Three releases in for Reach Recordz and this is their best yet, featuring four cuts that will satisfy any techno or electro head with their simplicity, production and delivery. While they sound at times like the legendary MMM, Charm Sneak remain original, fresh and funky as hell.
Night Theatre: Volume One
The first release on Linkwood’s new Night Theatre imprint is a timely reminder of how much we’ve missed the Edinburgh producer in the last three years. On the A-side, ‘Mindmeld’ nestles fidgety percussion between sheets of silken ambience, while B-side ‘Nae Drama’ reaches into the canopy for a trance-inducing romp, where dubbed-out trumpet squarks and reverb-heavy conga trills frolic ’til sunrise.
Midnight in Tokyo Volume 2
Volume 2 of Studio Mule’s excellent compilation series sees Dubby (proprietor of the Ondas online record store) taking over the reigns from Toshiya Kawasaki for a survey of ’80s Japanese jazz fusion. While the likes of Yasuaki Shimizu and Ryuichi Sakamoto get in on some of the arrangements here, this compilation excels in presenting under-heard marvels from a host of players, propelling its nocturnal theme with groove and buoyancy throughout.
Bear Bones, Lay Low / Don’t DJ
For the third instalment of their chakra aligning Plafond series, BAKK enlist two of the trippiest producers in the game – Bear Bones, Lay Low and Don’t DJ – for a psychedelic forage into future primitive sound.
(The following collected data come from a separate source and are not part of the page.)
Calculated properties

formula & space group & case & functional & result & experimental value \\
\hline
TiYLiO$_4$ & P4/nmm & - & r2SCAN & mass per unit volume 4.31 g/cm3; energy above the lowest-energy combination of other phases 49 meV/atom; cohesion energy 6.43 eV/atom & - \\
Mo$_2$KF$_7$ & Fm$\bar{3}$m & - & HSE06 & calculated E$_{gap}$ 3.15 eV & - \\
WTiBaO$_6$ & P321 & - & r2SCAN & magnetic moment per atom 0.00 μB per atom & - \\
CuBaLi$_3$Se$_3$ & Cmme & - & HSE06 & calculated E$_{gap}$ 1.93 eV & - \\
LuCuS2 & Pnma & - & PBE & mean atomic volume 20.0 Å^3/atom & volume = 20.06 Å³/atom (diffraction) \\
Be2CrF6 & I4/m & element: Cr & PBEsol+U+V & average Hubbard interaction ⟨U⟩ by the linear-response (LR) method 6.21 eV; average intersite interaction V with the ligands from linear-response theory 1.47 eV; d character of the VBM (PBEsol+U+V) 68 % & - \\
manganese(III) oxyhydroxide & Cm & - & r2SCAN+U+rVV10 & mean atomic volume 9.2 Å^3/atom & MnO(OH) (Pnma): volume = 8.72 Å³/atom (diffraction) \\
PdCs$_2$ClF$_5$ & I4mm & - & HSE06 & calculated direct gap E$_g$^dir 3.65 eV & - \\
Crystal, Space group, Case, Theory, Strain energy [meV/atom], Axial stress under uniaxial loading (tensile positive) [GPa]
MnCoNi2, "Pmmm, #47", under uniaxial strain of +1% in the [001] direction, MEAM (force field), 0.650, 1.806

Computed values

compound & case & theory & remark & result \\
\hline
half-Heusler BiNiY & -3% biaxial strain in the (001) plane & GGA-PBEsol & without LO-TO splitting & highest-frequency Γ mode without LO–TO splitting 206 1/cm \\
cubic barium titanium oxide & +0.75% shear strain between [110] and [001] & GGA-PBE & doubtful: it includes the strain energy of another functional's geometry & strain-induced change in total energy 0.306 meV atom⁻¹ \\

At the MACE-MPA-0 (machine-learned potential) level, ScBi3Ti2O9 [No. 12] shows a min. optical phonon freq. at Γ (imag. as negative) of -157.0 cm⁻¹.
According to r²SCAN+D3(BJ), C6H8In2O4 [No. 2] has a min. optical phonon freq. at Γ (imag. as negative) of 56.85 cm⁻¹, a mean electronic dielectric constant ε_∞ of 3.204 and a static refractive index n(0) averaged over directions of 1.790.
According to PET-MAD-S 1.6 (machine-learned potential), BaYAs [No. 139] has a min. optical phonon freq. at Γ (imag. as negative) of 63.11 cm⁻¹.
At the rVV10 level, C22H8NiO6S12 [No. 14] shows a min. optical phonon freq. at Γ (imag. as negative) of 10.93 cm⁻¹.
According to rVV10, C4H12Br4CuN2 [No. 15] has a min. optical phonon freq. at Γ (imag. as negative) of 28.59 cm⁻¹.
According to PET-OMat-S (machine-learned potential), Mo4IrRhNi2 [P4/mmm] has a min. optical phonon freq. at Γ (imag. as negative) of 117.5 cm⁻¹.
At the SevenNet-0 (machine-learned potential) level, Ba3In2O5Se [No. 123] shows a min. optical phonon freq. at Γ (imag. as negative) of 38.91 cm⁻¹.
At the HSE06 level, Li4UO5 [I4/m] (+0.75% biaxial strain in the (001) plane) shows a min. optical phonon freq. at Γ (imag. as negative) of 138.6 cm⁻¹.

On the A-side, Venezuelan shaman Bear Bones, Lay Low locks us into a 15-minute rhythm-trip of tribal percussion, mescaline synth, and smudged sound design. Over on the flip, Don’t DJ conjures a suitably dense mesh of overlapping rhythms, adding eerie bass drones and plangent horns to create an immersive and evocative experience. Dressed in a gorgeous silk screen sleeve, and featuring a typically pretty Obi, this is also the best looking record of the week.
‘Kill the Lights’
I want to give this ‘Single of the Week’ as it’s so damn short, but Tony Molina’s Kill The Lights is indeed an album. However, what it lacks in length, Kill the Lights makes up for in supreme melodic bliss, recalling the breezy guitar pop of the likes of Teenage Fanclub, Elliott Smith and the Byrds.
Drawing Breath Through A Hole In The Ground
(La Vida Es Un Mus)
The ace La Vida Es Un Mus present the second album from London’s Permission. Here the gang rip through eight hardcore-sized treats with the guitars shreddin’, vocals screamin’ and drums blazin’. The limited red vinyl edition contains lyric insert and a poster, so be quick.
Lord of Lords
Completing a trio of releases in the early ’70s, Lord Of Lords followed Alice Coltrane’s World Galaxy and Universal Consciousness and upped the ante considerably, introducing the kind of cinematic orchestral arrangements you can hear in full force on Kamasi Washington’s bombastic Heaven & Earth. As much in common with undulating drones as the modal jazz tradition, Lord Of Lords was an album aimed at transcending states of consciousness. There’s an inter-planetary grandeur to the sweeps of sound over which Coltrane’s harp runs on lead track ‘Andromeda’s Suffering’, while ‘Excerpts From The Firebird’ points to a radical subversion of classical tropes, and Coltrane’s willingness to dissolve form completely, if necessary. The unhinged electric keyboard riffs on ‘Going Home’ play out this remarkable record like a gospel organist in the final throes of a spiritual awakening.